The only way you'd lose 5 seconds there is if you walked backwards to get there. Something I don't get is that I'm consistently the guy on the bridge, and I lead in damage numbers virtually every time, if people look. I've got the same damn gun as everybody, and I have never walked into a weapons of light bubble on him. On the bridge, you can start going towards the puddle in good faith that the gaze getter will snipe the guy, and it's reliable.

The vast majority of the time I've had people in the front, it takes a lot of work to get the gaze, often requiring several magazines, a grenade, and many lost seconds trying to get the guy to turn around. If you can trust your team enough to hide successfully, you can trust your team enough to time it well from the bridge.

Furthermore, DPS isn't normally a huge problem.
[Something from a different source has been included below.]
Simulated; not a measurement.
{"series": "OH replaced by Br, on amorphous HfO₂ with 6.7 OH per nm²", "what_changes": "the coverage", "about": "These values are gathered from the members' own records, and the series may have further members that aren't given here. A pair of members is compared in the methods that have both. The methods disagree on it if two put it in opposite orders, each by more than any stated margin, and it's otherwise too close to tell if one is within that margin. Signs are counted likewise. A percentage is null where the mean size is within the margin. Agreement between methods doesn't show that they're right.", "quantities": [{"quantity": "the mean energy of OH(surface) + HBr(g) → Br(surface) + H₂O(g), in eV", "methods_and_checks": ["r²SCAN+rVV10, on the lowest structures that a search on learned potentials and DFT's relaxations found. A mean or a change counts from the starting surface. RPBE, rev-vdW-DF2 and HSE06 are single points on the r²SCAN+rVV10 structures and lattice, and of those only rev-vdW-DF2 has dispersion. The cell keeps the untreated lattice, so a modified layer can be strained. Energies have no zero-point, thermal or spin–orbit terms, and none is a barrier. These values haven't been checked against measurements."], "members": [{"member": "0.8 per nm²", "note": "The added atoms lie on the surface, and break none of its back bonds.", "r²SCAN+rVV10": -0.73, "RPBE": -0.66, "rev-vdW-DF2": -0.67, "HSE06": -0.76}, {"member": "1.7 per nm²", "note": "Back bonds broken in the cell, besides those of the atoms that were exchanged: 1. Added atoms that lie beneath a neighbour: 0. New bonds among the surface's own atoms: 2 Hf–O.", "r²SCAN+rVV10": -0.62, "RPBE": -0.56, "rev-vdW-DF2": -0.54, "HSE06": -0.59}, {"member": "3.3 per nm²", "note": "Back bonds broken in the cell, besides those of the atoms that were exchanged: 1. Added atoms that lie beneath a neighbour: 0. New bonds among the surface's own atoms: 2 Hf–O.", "r²SCAN+rVV10": -0.47, "RPBE": -0.36, "rev-vdW-DF2": -0.41, "HSE06": -0.43}, {"member": "5.0 per nm²", "note": "Back bonds broken in the cell, besides those of the atoms that were exchanged: 2. Added atoms that lie beneath a neighbour: 0. New bonds among the surface's own atoms: 1 Hf–O.", "r²SCAN+rVV10": -0.28, "RPBE": -0.2, "rev-vdW-DF2": -0.23, "HSE06": -0.25}, {"member": "6.7 per nm²", "note": "Back bonds broken in the cell, besides those of the atoms that were exchanged: 1. Added atoms that lie beneath a neighbour: 0. Atoms that lie over 1.2 Å from the starting places that they best match: 1 Hf (up to 5.7 Å). New bonds among the surface's own atoms: 3 Hf–O.", "r²SCAN+rVV10": -0.1, "RPBE": -0.07, "rev-vdW-DF2": -0.08, "HSE06": -0.09}], "agreement": {"margin": 0.03, "all methods": {"on_each_member's_sign": {"agree": 5, "disagree": 0}, "on_each_pair's_order": {"agree": 10, "disagree": 0}}, "RPBE against r²SCAN+rVV10": {"on_each_member's_sign": {"agree": 5, "disagree": 0}, "on_each_pair's_order": {"agree": 10, "disagree": 0}, "mean_difference": 0.07, "mean_absolute_difference_as_percent_of_the_mean_size": 15.9, "mean_absolute_difference_in_changes_between_members_as_percent_of_their_mean_size": 11.3}, "rev-vdW-DF2 against r²SCAN+rVV10": {"on_each_member's_sign": {"agree": 5, "disagree": 0}, "on_each_pair's_order": {"agree": 10, "disagree": 0}, "mean_difference": 0.054, "mean_absolute_difference_as_percent_of_the_mean_size": 12.3, "mean_absolute_difference_in_changes_between_members_as_percent_of_their_mean_size": 8.1}, "HSE06 against r²SCAN+rVV10": {"on_each_member's_sign": {"agree": 5, "disagree": 0}, "on_each_pair's_order": {"agree": 10, "disagree": 0}, "mean_difference": 0.016, "mean_absolute_difference_as_percent_of_the_mean_size": 6.4, "mean_absolute_difference_in_changes_between_members_as_percent_of_their_mean_size": 10.0}}}, {"quantity": "the rise of the vacuum level over the slab's inside, in eV", "methods_and_checks": [{"for": ["0.8 per nm²"], "about": "r²SCAN+rVV10, on the lowest structures that a search on learned potentials and DFT's relaxations found. A mean or a change counts from the starting surface. RPBE, rev-vdW-DF2 and HSE06 are single points on the r²SCAN+rVV10 structures and lattice, and of those only rev-vdW-DF2 has dispersion. The cell keeps the untreated lattice, so a modified layer can be strained. Energies have no zero-point, thermal or spin–orbit terms, and none is a barrier. These values haven't been checked against measurements."}, {"for": ["1.7 per nm²", "3.3 per nm²", "5.0 per nm²", "6.7 per nm²"], "about": "r²SCAN+rVV10, on the lowest structures that a search on learned potentials and DFT's relaxations found. A mean or a change counts from the starting surface. RPBE, rev-vdW-DF2 and HSE06 are single points on the r²SCAN+rVV10 structures and lattice, and of those only rev-vdW-DF2 has dispersion. The cell keeps the untreated lattice, so a modified layer can be strained. Energies have no zero-point, thermal or spin–orbit terms, and none is a barrier. These values haven't been checked against measurements. A rebuilt layer's shift of levels depends on the structure that its search ended in, which all the methods share. In 42 such layers a second search moved it by a mean 23% (0.23 eV) in r²SCAN+rVV10, and by up to 2 eV, with a change of sign. It moved only one of 30 plain overlayers' shifts."}], "members": [{"member": "0.8 per nm²", "r²SCAN+rVV10": 0.73, "RPBE": 0.72, "rev-vdW-DF2": 0.71, "HSE06": 0.73}, {"member": "1.7 per nm²", "r²SCAN+rVV10": 1.0, "RPBE": 0.99, "rev-vdW-DF2": 0.96, "HSE06": 0.99}, {"member": "3.3 per nm²", "r²SCAN+rVV10": 1.56, "RPBE": 1.53, "rev-vdW-DF2": 1.48, "HSE06": 1.56}, {"member": "5.0 per nm²", "r²SCAN+rVV10": 1.98, "RPBE": 1.91, "rev-vdW-DF2": 1.86, "HSE06": 1.99}, {"member": "6.7 per nm²", "r²SCAN+rVV10": 2.09, "RPBE": 2.04, "rev-vdW-DF2": 1.97, "HSE06": 2.1}], "agreement": {"margin": 0.03, "all methods": {"on_each_member's_sign": {"agree": 5, "disagree": 0}, "on_each_pair's_order": {"agree": 10, "disagree": 0}}, "RPBE against r²SCAN+rVV10": {"on_each_member's_sign": {"agree": 5, "disagree": 0}, "on_each_pair's_order": {"agree": 10, "disagree": 0}, "mean_difference": -0.034, "mean_absolute_difference_as_percent_of_the_mean_size": 2.3, "mean_absolute_difference_in_changes_between_members_as_percent_of_their_mean_size": 4.3}, "rev-vdW-DF2 against r²SCAN+rVV10": {"on_each_member's_sign": {"agree": 5, "disagree": 0}, "on_each_pair's_order": {"agree": 10, "disagree": 0}, "mean_difference": -0.076, "mean_absolute_difference_as_percent_of_the_mean_size": 5.2, "mean_absolute_difference_in_changes_between_members_as_percent_of_their_mean_size": 7.6}, "HSE06 against r²SCAN+rVV10": {"on_each_member's_sign": {"agree": 5, "disagree": 0}, "on_each_pair's_order": {"agree": 10, "disagree": 0}, "mean_difference": 0.002, "mean_absolute_difference_as_percent_of_the_mean_size": 0.4, "mean_absolute_difference_in_changes_between_members_as_percent_of_their_mean_size": 1.4}}}, {"quantity": "the energy to take off HfBr₄(g), in eV", "methods_and_checks": ["r²SCAN+rVV10. Each value is one local removal from the lowest structure that a search found, with ligands from within 5 Å. What stays behind was only relaxed, so a value is an upper bound, and can jump by several eV between members with the atom that was within reach and how well its hole heals. All the methods share those structures, so their agreement doesn't make such a jump a trend in etching. None has been checked against a measurement. RPBE, rev-vdW-DF2 and HSE06 are single points on the r²SCAN+rVV10 structures and lattice, and of those only rev-vdW-DF2 has dispersion. The cell keeps the untreated lattice, so a modified layer can be strained. Energies have no zero-point, thermal or spin–orbit terms, and none is a barrier."], "members": [{"member": "5.0 per nm²", "note": "Bonds cut: 5 Hf–O and 6 Hf–Br. It had 2 of its 4 ligands, and took 2 from other atoms.", "r²SCAN+rVV10": 6.95, "RPBE": 3.87, "rev-vdW-DF2": 6.16, "HSE06": 5.63}, {"member": "6.7 per nm²", "note": "Bonds cut: 2 Hf–O and 4 Hf–Br. It had 3 of its 4 ligands, and took 1 from other atoms.", "r²SCAN+rVV10": 3.96, "RPBE": 0.95, "rev-vdW-DF2": 3.32, "HSE06": 2.49}], "agreement": {"margin": 0.03, "all methods": {"on_each_member's_sign": {"agree": 2, "disagree": 0}, "on_each_pair's_order": {"agree": 1, "disagree": 0}}, "RPBE against r²SCAN+rVV10": {"on_each_member's_sign": {"agree": 2, "disagree": 0}, "on_each_pair's_order": {"agree": 1, "disagree": 0}, "mean_difference": -3.04, "mean_absolute_difference_as_percent_of_the_mean_size": 55.8, "mean_absolute_difference_in_changes_between_members_as_percent_of_their_mean_size": 2.3}, "rev-vdW-DF2 against r²SCAN+rVV10": {"on_each_member's_sign": {"agree": 2, "disagree": 0}, "on_each_pair's_order": {"agree": 1, "disagree": 0}, "mean_difference": -0.715, "mean_absolute_difference_as_percent_of_the_mean_size": 13.1, "mean_absolute_difference_in_changes_between_members_as_percent_of_their_mean_size": 5.0}, "HSE06 against r²SCAN+rVV10": {"on_each_member's_sign": {"agree": 2, "disagree": 0}, "on_each_pair's_order": {"agree": 1, "disagree": 0}, "mean_difference": -1.4, "mean_absolute_difference_as_percent_of_the_mean_size": 25.6, "mean_absolute_difference_in_changes_between_members_as_percent_of_their_mean_size": 5.0}}}]}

The first team we got him to the taken part in two damage phases, and had plenty of leisure time on the third, so we could play it safe with the taken, then we killed him on the fourth. This is plenty of time. We were tight. Kermit's annoyingly good at getting the gaze, we all did our jobs, the tethers were solid, and so on.

The second time, we were shit because we were sloppy, not because either strategy was bad. DPS was, again, not a problem. The problem was dying.


- If you place the bubble in the left tunnel and dip back and forth for WoL this causes you to lose potential shots on Golg. People ducking back in there also can cause other people to miss just by bumping them or walking in front of their shots. Having to reload due to other people making you miss your shots just kills the DPS Flow.

I'm not sure anyone actually does this. People place the bubble and afaik nobody uses it. I certainly never have.

I have an aversion to strategies that are any tiny bit more complicated than necessary with not obviously tangible benefits in practice, because I know who I play with, and I know who I am. The more steps we add, the worse we get. The more one guy can fuck it up, the less likely it is to work.

If 5 guys are at spawn side, if one of them makes a wrong move, the strategy's benefits erode, and it becomes a detriment. If 5 guys are on the bridge, if 3 people fuck up, it's largely identical to if nobody did, and we don't necessarily need that extra damage. Furthermore, it's consistent. The benefits of consistency in a less-than-perfect team cannot be overstated. The less precise our play, the more we depend on consistency.

I've done Golgoroth with most of these at one point or another, and on good days, the strategy you suggested works exceptionally well, but most days aren't good days. Note that we did two sister runs first try. The sisters can be done with high skill and sloppy play, which is what we had in our group. As long as we can jump and not die, we're golden.

Golgoroth, in my opinion, has only one reliable method for sloppy play, and it's guys on the right bridge. The best part about it is that unlike other strategies that are employed for sloppy play, like the oracles cheese or the right side Templar, or jumping the bridge, or skipping lights, this one is also usable by perfect teams, with benefits, and usable by wildly incompetent teams as well.


This is the whole reason we do one gaze. For most teams, the simpler the strategy, the better the end.